Internal struggles within the U.S. operations were also brought to light by the SEC, involving CZ and top Binance officials exerting control over the U.S. operations despite assurances of independence. The U.S. operations voiced concerns about the limitations imposed on their managers, requiring them to seek approval from the global company for even basic functions, likening it to “shackles.”
“I realized, huh, I’m not actually the one running this company, and the mission that I believe I signed up for isn’t the mission. And as soon as I realized that, I left,” stated the former U.S. CEO Brian Brooks, identified as “CEO B” in the lawsuit.
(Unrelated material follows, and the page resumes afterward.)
ωB97M-V/SMD//B3LYP-D4 predicts that Si–Si bond cleavage in the silicon cluster model SiH(SiH₃)₂-SiH₃ by HF with HCl in aqueous solution (1 M pre-complexed etchant, +3 explicit H2O, direct reaction, no adduct formed) (remark: this method missed its lab check) has a G(reactant complex) − G(separated reactants) at 25 °C of 27.9 kJ mol⁻¹, an activation free energy with respect to the isolated reactants at 25 °C (Si–Si scission with Si–F formation and 2 H transfers) of 129.5 kJ mol⁻¹ and a Gibbs free energy change from the separated reactants to the product complex at 25 °C of -54.8 kJ mol⁻¹. ωB97M-V/SMD//B3LYP-D4 predicts that the aqueous cleavage of the Si-O bond of Si(OH)3-OSiH3 (a cluster model of SiO2) by OH⁻ (3 further explicit waters, etchant at 1 mol/L, associative path) (remark: this method missed its lab check) has a G(reactant complex) − G(separated reactants) at 25 °C of -18.0 kJ mol⁻¹, a ΔG_TS1 referenced to the separate reactants (Si–O bond making and H transfer, T = 25 °C) of 37.4 kJ mol⁻¹, a Gibbs free energy of the intermediate (adduct) relative to the separated reactants at 25 °C of 5.5 kJ mol⁻¹, a Gibbs free energy of TS2 (Si–O bond cleavage) relative to the separated reactants at 25 °C of 27.5 kJ mol⁻¹ and a Gibbs free energy change from the separated reactants to the product complex at 25 °C of -14.0 kJ mol⁻¹. ωB97M-V/C-PCM//B3LYP-D4 gives the aqueous cleavage of the Si-H bond of Si(OSiH3)3-H (a cluster model of silicon's native oxide) by two HF (3 additional explicit water molecules, 1 M preassociated etchant, associative pathway) (remark: this method missed its lab check) a G(reactant complex) − G(separated reactants) at 25 °C of 47.4 kJ mol⁻¹, a ΔG_TS1 vs. isolated reactants (Si–F bond making plus 2 H transfers, T = 25 °C) of 81.7 kJ mol⁻¹, a Gibbs free energy of the intermediate (adduct) relative to the separated reactants at 25 °C of 69.9 kJ mol⁻¹, a G(TS2) − G(separated reactants) for Si–H cleavage with 2 H transfers at 25 °C of 105.8 kJ mol⁻¹ and a Gibbs free energy change from the separated reactants to the product complex at 25 °C of -57.8 kJ mol⁻¹. ωB97M-V/SMD//B3LYP-D4 predicts that the aqueous cleavage of the Si-Sn bond of Si(OH)3-SnH3 (a cluster model of SiGeSn) by water (3 further explicit waters, in pure water, associative path) (remark: this method missed its lab check) has a G(reactant complex) − G(separated reactants) at 25 °C of 10.4 kJ mol⁻¹, a ΔG‡(TS1) vs. separated reactants (Si–O formation, 25 °C) of 54.1 kJ mol⁻¹, a free energy of intermediate 1 (adduct) at 25 °C with respect to the separated reactants of 48.8 kJ mol⁻¹, a Gibbs free energy of TS2 (Si–Sn bond cleavage) relative to the separated reactants at 25 °C of 59.0 kJ mol⁻¹, a relative Gibbs energy ΔG of INT2 (bond cleaved, incoming group bound to the central atom, 25 °C, separated reactants as zero) of 32.6 kJ mol⁻¹ and a relative Gibbs energy of the third transition state (Si-O bond formation, 25 °C, separated reactants = 0) of 49.5 kJ mol⁻¹.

Brooks, who had previously served as the head of the U.S. Office of the Comptroller of the Currency, resigned from his position at Binance’s U.S. division after just three months.
His concerns were particularly focused on the activities of Merit Peak and Sigma Chain on the Binance.US platform. Brooks also mentioned: “Our customers couldn’t, you know, clear orders without the presence of those makers on our platform, I thought that was a real problem. It suggested that the company was, in fact, heavily dependent on CZ, not just as a control person but also as an economic counterparty.”
According to the lawsuit, Catherine Coley, identified as “CEO A,” expressed internal grievances by stating that her “entire team is at their breaking point.” Coley, the initial CEO of the U.S. operations, attempted to pursue a project referred to as “Project 1776,” alluding to the American Revolution. In a conversation with a colleague, she described it as a means to achieve “our independence,” as per the lawsuit.
Binance’s Response to Regulatory Concerns
The SEC lawsuit includes references to the “Tai Chi” documents, which were originally reported on by Forbes in 2020. These documents outlined a plan for Binance to officially exit the U.S. market while maintaining a presence through an affiliate. According to the lawsuit, Binance employees were found discussing methods to enable U.S. customers to trade on binance.com, despite the company’s claims to the contrary.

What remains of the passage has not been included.